Separately, I worked with peers on my own and other courses who were not present in my Professional Studies seminars, looking for feedback on both the EPK itself, and for some reviews and testimonials I could use on it.
For the latter, I reached out to performers I had worked with recording and producing, and to former commissions clients, and selected three testimonials for the website (enough to show that I have worked with a variety of people, but not so much that I appear self-aggrandising and narcissistic).

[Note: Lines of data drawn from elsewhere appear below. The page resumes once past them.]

C 4.426 6.91 9.216
Si 2.614 7.75 9.163
N 1.262 3.838 9.251
Si 7.655 5.146 9.327
Si 1.149 2.124 9.366
C 9.808 7.473 9.485
N 0.321 10.668 9.467
C 6.062 4.398 9.814
Si 4.389 5.142 9.785
C 7.298 8.386 10.199
N 4.703 9.319 10.263
Si 5.549 7.833 10.422
Si 0.065 9.182 10.383
Si 5.118 0.211 10.607
N 5.091 1.953 10.605
Si 7.763 10.153 10.552
Si 1.898 3.882 10.922
Si 8.621 7.193 10.937
C 1.916 8.513 10.875
N 1.638 2.192 11.002
N 7.963 5.635 10.957
N 3.568 4.329 11.143
N 9.396 9.794 11.199

A cell of the film with one added N2 (26 C, 28 H, 34 N and 46 Si atoms), relaxed in r2SCAN+rVV10:
134
Lattice="10.6766 -0.1583 -0.1676 -0.1569 11.6929 0.0446 -0.16 0.0459 11.3852" pbc="T T T"
H 2.248 1.534 0.227
Si 6.572 5.168 0.193
H 1.898 7.636 0.21
Si 3.775 9.544 0.179
C 6.731 11.182 0.19
C 3.69 11.331 0.28
H 7.489 0.374 0.435
H 1.212 4.787 0.364
Si 4.703 2.991 0.458
N 5.635 6.668 0.466
H 1.437 11.121 0.802
H 10.544 6.997 1.269
C 9.496 7.321 1.284
H 6.974 3.103 1.395
C 6.148 3.829 1.363
N 4.944 9.105 1.526
Si 9.375 9.138 1.452
N 3.795 2.076 1.604
H 9.859 0.629 1.711
Si 6.195 10.339 1.806
Si 3.967 0.38 1.989
H 8.963 6.677 1.981
Si 4.999 7.418 1.957
H 2.659 8.228 2.027
Si 1.048 11.18 2.208
H 3.326 2.651 2.293
H 2.565 6.494 2.264
H 0.505 1.865 2.41
H 5.894 4.099 2.39
C 7.781 9.541 2.396
C 0.063 0.869 2.528
C 3.141 7.385 2.536
N 0.106 9.747 2.468
H 6.28 0.878 2.646
H 6.923 6.088 2.714
C 5.663 0.015 2.962
H 3.81 4.817 2.986
H 8.103 10.358 3.078
N 2.551 11.501 3.132
C 6.28 6.778 3.277
Si 7.404 8.286 3.723
H 1.344 4.402 3.825
N 3.808 5.145 3.945
Si 10.409 8.989 3.862
Si 10.283 0.417 4.109
H 8.567 1.94 4.121
N 4.685 2.854 4.177
N 9.074 7.887 4.264
H 0.97 8.437 4.269
N 8.7 0.972 4.417
N 3.704 2.371 4.409
Si 2.956 7.706 4.391
H 1.438 1.99 4.696
Si 5.213 5.914 4.657
N 9.998 10.415 4.69
Si 2.282 5.035 4.799
Si 2.997 11.173 4.816
H 6.355 1.843 4.902
N 6.483 9.156 4.917
Si 5.947 0.432 5.025
C 3.297 9.4 5.102
N 1.782 6.658 5.207
N 4.387 7.239 5.237
N 0.666 1.629 5.253
H 7.554 6.548 5.603
Si 4.934 8.765 5.62
N 4.358 0.349 5.776
Si 8.799 7.279 5.872
N 1.773 11.171 5.991
Si 8.671 0.845 6.146
H 9.473 2.997 6.135
H 2.044 3.063 6.188
C 2.487 4.045 6.335
C 5.572 5.223 6.38
Si 10.001 9.868 6.364
H 6.529 4.7 6.524
Si 7.046 9.687 6.496
C 6.988 11.564 6.524
Si 0.878 7.126 6.61
N 0.665 8.85 6.636
Si 2.188 9.649 6.592
Si 1.071 0.713 6.676
N 8.82 2.481 6.727
N 9.98 6.284 6.653
C 10.097 -0.115 6.973
Si 4.292 3.985 7.033
C 8.586 8.827 6.951
H 7.72 5.995 7.309
C 5.585 8.841 7.36
Si 4.174 0.974 7.511
N 4.979 2.494 7.646
Si 5.594 6.865 7.703
Si 2.073 4.771 8.034
C 2.227 1.013 8.187
C 7.355 6.513 8.193
Si 7.002 0.312 8.318
C 1.479 6.505 8.262
C 2.819 9.558 8.335
Si 8.948 2.727 8.434
Si 10.264 5.993 8.418
N 3.66 4.57 8.463
Si 8.27 8.036 8.626
Si 4.635 9.808 8.618
Si 9.886 -0.08 8.767
N 9.146 4.452 8.775
C 5.067 11.606 8.788
N 7.394 1.965 8.872
N 10.155 1.609 9.099
Si 1.985 11.044 9.15
Si 5.872 2.702 9.241
N 1.262 3.872 9.245
C 4.448 6.923 9.244
Si 2.642 7.778 9.201
N 8.125 11.066 9.158
Si 1.166 2.156 9.383
Si 7.666 5.159 9.37
C 9.83 7.475 9.541
N 0.355 10.689 9.532
C 6.071 4.408 9.842
Si 4.403 5.158 9.804
C 7.324 8.391 10.249
N 4.738 9.319 10.293
Si 0.093 9.193 10.431
Si 5.575 7.835 10.457
Si 5.152 0.218 10.635
N 5.117 1.959 10.617
Si 7.794 10.158 10.6
Si 1.889 3.932 10.914
C 1.949 8.521 10.914
N 1.607 2.247 11.029
N 7.964 5.644 11.004
Si 8.642 7.197 10.992
N 3.565 4.349 11.153
N 9.422 9.794 11.249

A cell of the film with one added N2 (26 C, 28 H, 34 N and 46 Si atoms), relaxed in r2SCAN+rVV10:
134
Lattice="10.6766 -0.1583 -0.1676 -0.1569 11.6929 0.0446 -0.16 0.0459 11.3852" pbc="T T T"
Si 6.516 5.157 0.202
H 1.794 7.627 0.218
Si 3.679 9.544 0.203
C 6.636 11.16 0.202
H 2.142 1.432 0.257
C 3.613 11.338 0.334
H 1.149 4.701 0.438
H 7.391 0.351 0.459
Si 4.652 2.978 0.522
N 5.576 6.653 0.473
H 1.353 11.094 0.803
H 10.438 6.963 1.289
C 9.401 7.32 1.279
H 6.944 3.09 1.374
C 6.119 3.818 1.383
Si 9.29 9.133 1.449
N 4.836 9.069 1.554
H 9.78 0.608 1.699
N 3.821 2.112 1.779
Si 6.095 10.31 1.826
Si 3.9 0.387 2.036
H 8.834 6.691 1.961
Si 4.931 7.373 1.967
H 2.55 8.018 1.985
Si 0.971 11.158 2.21
H 2.559 6.308 2.319
H 0.431 1.839 2.406
H 5.898 4.068 2.423
C 7.693 9.518 2.4
C -0.019 0.847 2.52
C 3.084 7.244 2.546
N 0.03 9.722 2.463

As for the former, I talked to peers working on similar EPKs, looking for feedback on what I should include. At the time, I did not have the full biography in place, so that was mentioned a lot. And a friend from my production group recommended adding more images of myself to the biographical section. (At the end of the foundation year, out tutor Alex Halliday had taken and sent several pictures of the group working together, and I asked for his permission to use those as he owns the rights to them, being the photographer.)

As I progress, I feel that developing my graphical and web design skills would greatly benefit the overall presentation of the website. Making connections with web designers and artists would also achieve that, but as I have slightly more time than I have money, the former may end up being more beneficial in the long run.
And, as I have touched upon, the overall quality of the portfolio needs to be increased as there is a notable quiet muddiness to the mixes which comes with them being a less professional tier of music from an earlier time in my career.